Martin Luther King, Jr.: Militant of the 21st Century
Dr. Martin Luther King Jr.’s 13-year life on the national stage brilliantly represented the courage it took in those decades to challenge the seemingly overwhelming power of the South’s racist power structure. Far less acknowledged is the courage it took for King – after the passage of the Civil Rights Act of 1964 and the Voting Rights Act of 1965, and his being awarded the 1964 Nobel Peace Prize – to resist the temptations of partial success and his own fame.
Instead, King kept moving leftward, to confront the racial and economic injustice that had created and maintained the Black ghettos of the North, and the national hubris that had led America into the quagmire of war in Southeast Asia.
For this he was pilloried by President Lyndon B. Johnson and much of the White liberal establishment, and a good portion of the civil rights and Black political establishment, too.
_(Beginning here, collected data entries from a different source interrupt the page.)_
Calculated properties

* bare RuAl(110), F atom (in F4W; bonded to W; one of 2 alike) of reacted WF6 (split into F4W (on Al and Ru) and 2 × F (on Al and Ru)), coverage 1.00 per nm²: RPBE ΔSCF on r²SCAN+rVV10 geometries (remark: not checked against measurements; other products may be lower) BE(F 1s) + Φ(adsorbate-free surface) − BE(F 1s, F bonded to W in WF6 gas) -3.87 eV
* gallium monoarsenide (GaAs) in No. 216, C substituting for Ga at an undissociated screw dislocation, Burgers vector 1/2⟨110⟩, line along ⟨110⟩, core structure: glide set, reconstructed with a double period, one defect per 16.0 Å of line: r2SCAN dNN(C) at the dislocation core, q = +1 1.88 Å, Löwdin Q(C), core site, charge state +1 -0.62 e, distance r from the core center, most stable site, charge state +1 1.4 Å, excess Voronoi volume, in the undecorated dislocation core, of the lowest-energy site for defect charge +1 5.5 %
* IrCl(CO)⁻ + CO channel of dissociative attachment to IrCl(CO)2 in the gas phase: ωB97M-V//ωB97X-D3(BJ) (remark: not checked against measurements) thermochemical reaction threshold ΔE(0 K) -0.90 eV
* clean Ru(0001) surface, reaction Ta(NMe2)5 → Ta(NMe2)4* + NMe2* (Ta(NMe2)5 = pentakis(dimethylamido)tantalum) at a full inhibitor layer of aniline (bound by aniline → C6H6N* + ½ H2; 1.9 per nm²), 1.57 nm² surface unit cell, gas-phase pressure of 10 Pa: transition-state theory on optB88-vdW//r²SCAN+rVV10 (remark: not checked against measurements; a product has no bond to the surface, and might desorb; the product can fall back, so it assumes a further step that takes 1 s; with estimated vibrations) log10 of the net rate per site in s⁻¹ at 150 °C, ignoring competing reactions -16.2, log10 of the net rate per site in s⁻¹ at 250 °C, ignoring competing reactions -14.4, log10 of the net rate per site in s⁻¹ at 350 °C, ignoring competing reactions -14.0
* β-Si3N4 in P63/m, Bi on Si's site, net spin 1 μB at charge -2 and 0 μB at charge -3: r2SCAN (remark: it has rearranged away from the named sites; one vibration describes it poorly; such barriers missed their lab check, and real ones can be far lower) electron capture barrier Eb (classical, CCD, initial charge state q = -2) 0.11 eV, Marcus activation energy for electron capture by the defect in charge state -2 0.11 eV
* amorphous In-Ga-Zn-O (In:Ga:Zn = 3:1:1), Zn atom (bonded to 4 O at 1.97 to 2.11 Å), undefected host, quenched structure no. 3: r²SCAN with semicore states (remark: such values missed their lab check; a learned potential made the glass) ⁶⁷Zn C_Q 37.2 MHz
* alpha-quartz SiO2 in P3221, Pd on Si's site: G₀W₀@r²SCAN + r²SCAN relaxation energies (remark: less sure for a partly filled d or f shell; an unsure finite-size correction; the host's gap may be too narrow; not converged with the cell's size; not checked against measurements) (-4/-3) level relative to the valence band maximum 8.80 eV
* Ba5Sn3 in No. 140, crystal structure from r2SCAN: r²SCAN + Boltzmann transport with a constant relaxation time (remark: this method missed its lab check on Hall coefficients for a constant mean free path; its Fermi surface is small, so slight doping could change this greatly; so anisotropic that a polycrystal's value can lie far from the mean) normal Hall coefficient at 295 K (low field along a, negative for n-type conduction) -110 ×10⁻¹⁰ m³/C, low-field ordinary RH (295 K, H ∥ c) 199 ×10⁻¹⁰ m³/C, orientation-averaged normal Hall coefficient at 295 K (low field, negative for n-type conduction) -6.90 ×10⁻¹⁰ m³/C
* Si-site-doped SiGe (F-43m) with 8.7×10²⁰ P atoms per cm³ (3.7% of that sublattice), atomically ordered alloy, neutral dopants on a regular lattice, r2SCAN cell of the dopant-free crystal, SOC off: HSE06 on r²SCAN geometries (remark: this method missed its lab check) calculated bandgap shift upon doping, measured between the host-like band edges -0.015 eV
* IGZO (ZnInGaO4) in No. 160, Er on the Zn site (Er(Zn)), ordered cell, defect charge +1, defect density 1e20 cm⁻³, scattering by free carriers not included: r²SCAN + T-matrix and Boltzmann transport (remark: this method missed its lab check on dopants that give free carriers; the defect's scattering is probably a little low; the real, disordered material conducts heat much less well) lattice thermal conductivity perpendicular to the c axis at room temperature 19.6 W/mK, c-axis lattice thermal conductivity κL at room temperature 15.3 W/mK
* decomposition of adsorbed Mo(H2O)(NH2) to adsorbed Mo(NH2) and H2O over the Mo/N-terminated (001) surface of β-Mo2N: optB88-vdW//rev-vdW-DF2 (remark: the same calculation in rev-vdW-DF2 missed its lab check; the saddle is mainly another motion than the bond's breaking) Ea from the adsorbed reactant 0.74 eV
* substitutional F on the O site in amorphous Ga-Zn-O (Ga:Zn = 2:1), charge -1, as a fluoride ion, with two electrons trapped near it, with F bonded to Ga at 1.95 Å, Ga at 1.95 Å: r2SCAN (remark: a learned potential made the glass) harmonic wavenumber of the highest localised defect vibration (host immobilised) 408 cm-1, QTAIM charge of that F atom -0.80 e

His insistence that nonviolence was still a viable means of social change was ridiculed, as were his plans to stage a multiracial Poor Peoples March on Washington and involve himself in the bitter sanitation worker’s strike in Memphis, Tenn.
But those difficult years were actually King’s finest hours. At the moment of his assassination, he was standing where he had begun his public life: with ordinary Black people who were being unjustly denied their human rights.
King’s refusal to submit offers a lesson to take to heart at this moment when conservative politicians and theorists are trying to restore inequality of opportunity as the law of the land.
It tells us we should adopt King as The Militant of the 21st Century, too.